In Vranje, minority Roma monopolize the performance of brass band music, maintaining the musical repertoires that are central to life-cycle celebrations and community life. Locals value Romani musicians as affective laborers whose practices are supposed to produce heightened emotional and social engrossment in the celebration. Yet celebrants’ pleasure also comes through public displays of status, where guests use the solicitous attention of Romani performers to display wealth and power. At Serb events, bids for status are magnified by perceptions of the lesser standing of Romani entertainers: Roma carry double stigma as paid performers and as marginalized “Gypsies.” When Serbs use Romani bodies to display lavish tips by slapping them onto their foreheads, push tips into empty beer bottles to keep musicians to themselves indefinitely, or pay for ritualized dramas where Romani entertainers treat them as honorary “pashas,” they harness performative practices to embody ethnic hierarchies. Affective dynamics in these scenarios generally work to naturalize these identity politics by emphasizing notions of pleasure, play, and “tradition” over explicit domination. While Roma enjoy a measure of constrained agency, skillfully deploying musical expertise and performance strategies to obtain needed resources, the links between affect, pleasure, and power plays mean that Romani musical labor in Vranje often entails viscerally reproducing their inequality vis-à-vis Serb patrons.
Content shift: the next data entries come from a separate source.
Simulation summary

We ran HSE06 (relaxed in HSE06) on an interstitial O2 molecule in a-InGaO with In:Ga = 1:1 (void-adjacent site where it sits as triplet O2 in charge state 0, neither O bonded to a metal) (remark: a learned potential made the glass; not checked against measurements, and a related check on crystals missed; one site in one model) and found that its transition level (0/2-) below E_c is 0.83 eV, its acceptor level (0/-) below E_c is 0.94 eV and its double acceptor level (-/2-) below E_c is 0.71 eV.
When one H atom captured in an O vacancy in a-InGaZnO_x (In:Ga:Zn = 3:1:1) (site-averaged) is calculated with HSE06 (relaxed in HSE06) (remark: a learned potential made the glass; not checked against measurements; the RPA puts such levels lower in energy; leaves out sites that trap nothing, so probably too deep for the whole film; some of its traps are shallow in r2SCAN, and may ionise in a larger cell), the transition level (+/-) below E_c is -0.99 eV and the E_C − ε(+1/-1) after any downhill hop in each charge state is -1.11 eV.
We ran HISS on oxygen interstitial defect in amorphous In-Ga-Zn oxide of metal composition In:Ga:Zn = 2:1:1 (at a site where it rests at charge 0 as a peroxide ion, with O bonded to In at 2.25 Å, In at 2.38 Å, In at 2.43 Å, and O bonded to In at 2.27 Å, Ga at 2.34 Å, In at 2.47 Å) (remark: a learned potential made the glass; not checked against measurements, and a related check on crystals missed; a single hole may be bound too weakly; one site in one model; includes a lasting rearrangement of the glass) and found that its acceptor level (0/-) below E_c is 1.03 eV, its double acceptor level (-/2-) below E_c is 1.49 eV, its acceptor ionization energy (0/-) is 2.22 eV and its double acceptor level (-/2-) above E_v is 1.76 eV.
When Sb_B in free-standing monolayer h-BN is calculated with r²SCAN+rVV10 + spin-orbit coupling (remark: the conduction band edge is a weakly bound state; such values missed their lab check), the acceptor level (0/-) below E_c is 0.27 eV.
We ran DD-PBE0 on N_O in low-density a-InGaZnO4 (4.75 g/cm³) (original O-site coordination: 1 Ga + 2 In at 1.82, 2.07 and 2.17 Å, respectively) (remark: a learned potential made the glass; not checked against measurements, and a related check on crystals missed; one site in one model) and found that its transition level (+/-) below E_c is 1.71 eV and its transition level (+/-) above E_v is 2.56 eV.
We ran HSE06 hybrid DFT on oxygen interstitial defect in amorphous In-Ga-Zn oxide of metal composition In:Ga:Zn = 3:2:1 (where, in charge state 0, a peroxide bond joins an O with 2.13 and 2.27 Å bonds to In and an O with 2.23, 2.25 and 2.34 Å bonds to In) (remark: a learned potential made the glass; not checked against measurements, and a related check on crystals missed; the RPA puts such levels lower in energy; one site in one model) and found that its transition level (0/2-) below E_c is 1.00 eV.
We ran HISS on missing oxygen atom in amorphous In-Ga oxide with an In-to-Ga atomic ratio of 2:1 (180-atom cell, configuration 3) (remark: a learned potential made the glass; not checked against measurements) and found that its +2/0 transition level depth below the conduction band edge, from the global-minimum site of each charge state is -0.15 eV.
When an O-O dimer formed by self-trapped holes (peroxide, defect charge +2) in an amorphous oxide with cation ratio In:Ga:Zn = 5:1:3 (avg. of sites at the VB top) is calculated with HISS (remark: a learned potential made the glass; not checked against measurements, and a related check on crystals missed), the transition level (2+/0) below E_c is 1.70 eV and the transition level (2+/0) above E_v is 1.31 eV.
We ran r2SCAN meta-GGA on O_i in a-Ga-Zn-O (Ga:Zn = 2:1) (at a site where it rests at charge 0 as a peroxide ion, with O bonded to Ga at 1.92 Å, Zn at 1.96 Å, and O bonded to Ga at 1.87 Å) (remark: a learned potential made the glass; not checked against measurements, and a related check on crystals missed; the RPA puts such levels lower in energy; one site in one model; the holes would rather be in the valence band) and found that its transition level (0/2-) below E_c is 1.62 eV.
We ran HSE06 hybrid DFT on an O-O dimer formed by self-trapped holes (peroxide, defect charge +2) in an amorphous oxide with cation ratio In:Ga:Zn = 1:1:4 (on atoms within a few Å of an O site at the VBM, initial O–Zn bond lengths 1.93, 1.98, 2.00 and 2.04 Å) (remark: a learned potential made the glass; not checked against measurements, and a related check on crystals missed; one site in one model) and found that its transition level (2+/0) below E_c is 1.77 eV and its transition level (2+/0) above E_v is 0.64 eV.
We ran HISS on oxygen interstitial defect in amorphous In-Ga-Zn oxide of metal composition In:Ga:Zn = 1:3:2 (at a site where it rests at charge 0 as a peroxide ion, with O bonded to Zn at 2.06 Å, In at 2.16 Å, Zn at 2.17 Å, and O bonded to Zn at 1.94 Å, Zn at 1.99 Å) (remark: a learned potential made the glass; not checked against measurements, and a related check on crystals missed; one site in one model) and found that its transition level (0/2-) below E_c is 1.69 eV and its transition level (0/2-) above E_v is 1.99 eV.
When an interstitial O2 molecule in a-GaZnO with Ga:Zn = 1:2 (void-adjacent site where it sits as triplet O2 in charge state 0, neither O bonded to a metal) is calculated with HSE06 (relaxed in HSE06) (remark: a learned potential made the glass; not checked against measurements, and a related check on crystals missed; one site in one model), the transition level (0/2-) below E_c is 0.77 eV, the acceptor level (0/-) below E_c is 0.70 eV and the double acceptor level (-/2-) below E_c is 0.83 eV.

Alexander Marković is a Visiting Lecturer in the Department of Anthropology at the University of Illinois-Chicago. His work explores affective politics, nationalism, and performance culture in the Balkans. His current book project, Ethnic Affects: Performance Politics and Romani Musical Labor in southeastern Serbia, examines how performative interactions in musical contexts shape Romani-Serb relations. Other representative publications include a 2015 article in Ethnomusicology Forum on Romani brass musicians’ strategic essentialism for World Music markets, as well as a 2012 chapter in Labour Migrations in the Balkans (Berlin: Otto Sagner) examining how neoliberal economic shifts have undermined Romani musical livelihoods in post-socialist Vranje.